Embedded in all these areas of practice and further opportunity, are rules of one kind and another, but where there is an absence of rules, objective evidence and measurability, with merely an offer of subjective opinion, one needs to be more circumspect. Occasionally, beneath those with something of value to offer, there are law-populists, charlatans, shysters and new-age psychobabblers. A few are quick and keen, for a price, to offer their pre-redundancy sales-team supervision experience, faux science and puerile emotions disguised as futurology, inspiration and motivation, encouraging their followers, among other such nonsense, to be “leaders” and help others “believe in themselves”; perhaps, though, this is coloured by my personal scepticism about the convenient and simplistic notion of a world divided as between “leaders” and “the led” and that I distrust deeply some who would purport to be among the former. However, without the rules, objective measurement and empirical research, written or other guidance from the self-styled gurus on the topic may, now and again, be best located among the fiction titles. Contrast this with the quality and depth, combined with the creation and sustaining of many generations of reputation, that are part of the tradition of rules-based law publishing. My own article, Working with and writing for a law publisher to achieve law firm or corporate reputational and competitive rewards, originally published in Modern Legal Practice, MLP Vol 2 [2019] issue 4, pp.54-59, seeks to articulate why these factors are significant and beneficial.
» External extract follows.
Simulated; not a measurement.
{"formula": "MgCdO2", "space_group": "Cm", "property": "point defect", "of": {"defect": "Li on Mg's site", "site": ["Mg", "2a", 0, 0, 0]}, "method": {"name": "DD-RSH-CAM supercell at one k-point, with the atoms held where r²SCAN left them after a search in PBEsol, and corrected for its size", "program": "VASP 6.6.1, with our DFT code for the band gap and the permittivities, and pydefect 0.10.1 for the correction", "known_error": "Four deep acceptors' levels were 0.4 to 1.2 eV deeper than measured."}, "notes": ["Charges from +1 to −1 were calculated, in a supercell of 72 atoms whose images lie 10.1 Å apart. There, at one mean-value k-point, away from Γ, VASP relaxed eleven defect structures with PBEsol, and then, with r²SCAN, the best at each charge that the defect held. A relaxation stops, often at its first step in the second functional, once it is predicted to gain under 4 meV more in the first or 8 meV in the second, and that gain is counted. One that runs out of steps may have up to 50 meV left. The size correction (after Kumagai and Oba) uses a static permittivity of 7.3 to 8.1 by axis. Of two sites it is on the one that is lowest at a charge of −1, by 0.04 eV in PBEsol. Its other charges were started only there, and on another site its levels may differ.", "VASP then ran DD-RSH-CAM on four of the defect's structures and on the perfect cell, with the atoms held. Those are the states that were stable in r²SCAN or might become so, and the hybrid hasn't tested any other charge. The valence-band top is the perfect cell's highest level, moved by r²SCAN's step from its k-point to the true top, and the gap of 3.7 eV is DD-RSH-CAM's by our DFT code. DD-RSH-CAM's share of exact exchange falls from 100% at short range to 26% at long range, which is the inverse of the crystal's electronic permittivity, and is half way between at 0.4 Å.", "This Li has no valence electron left to give once the defect's charge is −1, so at +1 the further holes are on the host's atoms. Only the nearest neighbours are listed, so longer bonds may be left out.", "The remaining notes are on the crystal's structure and ground state.", "The gap of an oxide of Zn, Cd, In or tetravalent Sn in r²SCAN is often half the real one."], "caution": "Some of these results are doubtful; see the notes after them.", "structure": {"cell": {"a": 11.229, "b": 3.363, "c": 5.952, "beta": 99.67}, "sites": [["Mg", "2a", 0, 0, 0], ["Mg", "2a", 0.2581, 0, 0.7583], ["Cd", "2a", 0.5074, 0, 0.5137], ["Cd", "2a", 0.7488, 0, 0.2342], ["O", "2a", 0.0811, 0, 0.7308], ["O", "2a", 0.3088, 0, 0.4593], ["O", "2a", 0.549, 0, 0.1668], ["O", "2a", 0.8222, 0, 0.9148]], "relaxed_in": "r²SCAN", "starting_structure": "a calculated one from the Alexandria database"}, "values": {"host_band_gap_eV": 3.74, "stable_charges": [1, 0, -1], "transition_levels": [{"charges": "+1/0", "above_valence_band_eV": 1.56, "below_conduction_band_eV": 2.19}, {"charges": "0/-1", "above_valence_band_eV": 1.7, "below_conduction_band_eV": 2.04}]}, "ground_state": {"method": "r²SCAN", "program": "our DFT code", "energy_above_hull_meV_per_atom": 121, "magnetic_order": "none"}, "notes_on_the_results": {"notes": ["As the Fermi level rises through the gap, the defect's charge goes from +1 to 0, then −1. (+1/0) lies 1.56 eV above the valence-band top and 2.19 eV below the conduction-band bottom. (0/−1) lies 1.70 eV above the valence-band top and 2.04 eV below the conduction-band bottom.", "Counting from the valence-band top, the study from r²SCAN's energies, in HSE06's gap of 2.4 eV, has (+1/0) unsettled at 0.02 eV; (0/−1) at 0.88 eV. That puts (0/−1) 1.54 eV below HSE06's conduction-band bottom. That study's energy at a charge of 0 isn't plain r²SCAN's, whose self-interaction tends to spread a carrier. The trapped hole's energy is taken from its orbital, as calculated in the same structure without that carrier.", "At a charge of −1, it has 4 O at 1.99 to 2.03 Å, where Mg had 4 O at 1.98 Å. At a charge of 0, with one unpaired electron and 71% of the atoms' spin on one O, it has 4 O at 1.96 to 2.13 Å, where Mg had 4 O at 1.98 Å. At a charge of +1, it has 4 O at 1.88 to 1.96 Å, where Mg had 4 O at 1.98 Å, and lies 0.4 Å off the site, and 2 O atoms have moved 0.8 to 0.9 Å off their sites, and two O have formed a bond of 1.51 Å.", "At a charge of 0, DD-RSH-CAM leaves a force of 1.1 eV/Å, net of any in the perfect cell, on an atom, so that state might gain up to some tenths of an eV by relaxing. With self-interaction taken out, the study in r²SCAN traps a hole 0.88 eV from the valence-band top, at a charge of 0. Methods can differ by half an eV or more on such a carrier, even on one structure.", "The charge 0 is stable by only 0.07 eV, which is within this method's error, so it may not be stable at all. In the study in r²SCAN, the last hole at a charge of +1 is bound hardly more deeply, if at all, than one that traps itself in the perfect crystal, which gains perhaps 0.16 eV with its self-interaction avoided. So it may belong or pass to the host, and that charge may not be stable. In our tests on nine oxides of Zn, Cd or main-group metals, DD-RSH-CAM's gap was always wider than the measured one, by 0.7 eV on average. So this gap may be too wide, and levels may lie nearer one edge or both than is given.", "The remaining notes are on the crystal's structure and ground state.", "Another structure of this formula, one from OQMD in space group R-3m, lies 62 meV per atom below the crystal."]}, "run_times": {"this_property": ["Our DFT code, r²SCAN DFPT permittivity and Born charges with their ground state (8 atoms, 216 k-points, further k-points of its own for the field's response): 75 s on 16 vCPUs (AMD EPYC).", "Our DFT code, RPA@r²SCAN dielectric matrix at one q-point with its ground state (8 atoms, 6 k-points, 995 empty bands, 150 eV screening cutoff): 15 s on 16 vCPUs (AMD EPYC).", "Our DFT code, DD-RSH-CAM single point (8 atoms, 128 k-points): 70 s on 16 vCPUs (Intel Xeon).", "Our DFT code, r²SCAN single point (8 atoms, 80 k-points): 5 s on 4 vCPUs (AMD EPYC).", "Our DFT code, HSE06 single point (8 atoms, 128 k-points): 41 s on 16 vCPUs (AMD EPYC).", "Our DFT code, r²SCAN single point with band energies (8 atoms, 225 k-points, bands at 4 k-points): 7 s on 4 vCPUs (AMD EPYC).", "Our DFT code, r²SCAN DFPT Γ-point phonons, permittivity and Born charges with their ground state (8 atoms, 216 k-points, further k-points of its own for the field's response): 83 s on 16 vCPUs (AMD EPYC).", "pydefect, finite-size charge corrections, 19 runs: 2 to 4 s each on 4 vCPUs (AMD EPYC), summing to 46 s.", "Its runs, timed or not, include those on the perfect crystal, and the semilocal search for the defect's structures."]}}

I suspect that there may be a little confusion, from time to time, between the concepts of “the law” and “the business of law”. They are not the same and law publishers may need to choose which market they wish to serve or to target both while fully appraised of their distinctions. Perhaps for “law”, it is wiser to think in terms of “a system of rules which needs to be understood and interpreted”, as distinct from information for “businesses which engage in law-related activity”. The former, which I’ve seen referred to as “law law”, presumably as opposed to “non-law law” or suchlike, requires analysis, explanation, guidance and instruction, as does the latter, but each in different ways. Both vary, depending on markets, market sectors, jurisdictions and various other factors. The latter, to a large extent, is not substantially distinguishable from other types of business and endeavour in unrelated sectors, perhaps making it more appealing to non-specialists who speak primarily in general and generic terms. It is not so of necessity, as there is much of value to communicate but its characteristics tend to differ from those of rules-based guidance. I find it perplexing, however, as a number of law publishers move to align themselves to support staff in legal practice to a greater extent than to fee earners and legal experts. Maybe the obvious contraction and consolidation in all areas of information provision for the legal and related markets, together with major corporate withdrawals from markets, has caused a degree of panic as those publishers which are less able to evolve into high added-value legal technology solutions, search for ways in which to survive and compete. If the lawyers and qualified law librarians, as target customers, are drifting away, maybe those with lesser or alternative skills look attractive; I have my doubts.

In truth, the important discussion now and for the future is not so much about the evolution or demise of law publishing businesses and the differing focuses of one type of law market provider versus another but rather on the ability of technological innovation, particularly artificial intelligence, to deliver optimal solutions to address scenarios in which the law has to intervene. However, in the drive and competitive race to win, it may be wise to calculate precisely in what terrain and circumstances a horse, recalling Shakespeare’s Richard III, might be better than a Mustang. Which mixed metaphor represents which, perhaps, depends on one’s personal view. Meanwhile, there is strong evidence to show, certainly at the top end of the market, which publishers are making the good decisions and which are not.


  1. “‘I suspect that there may be a little confusion, from time to time, between the concepts of ‘the law’ and ‘the business of law’. They are not the same … need to choose which market they wish to serve or to target both while fully appraised of their distinctions.” This distinction is suitable also in the discussion of “traditional” law firm versus ABS and if not already discussed should be discussed in the said scenario.

  2. Many thanks Verna, for taking the time and trouble to read and comment on the article.

    Beyond my competence to express any views but It would be interesting to know the opinions of others too.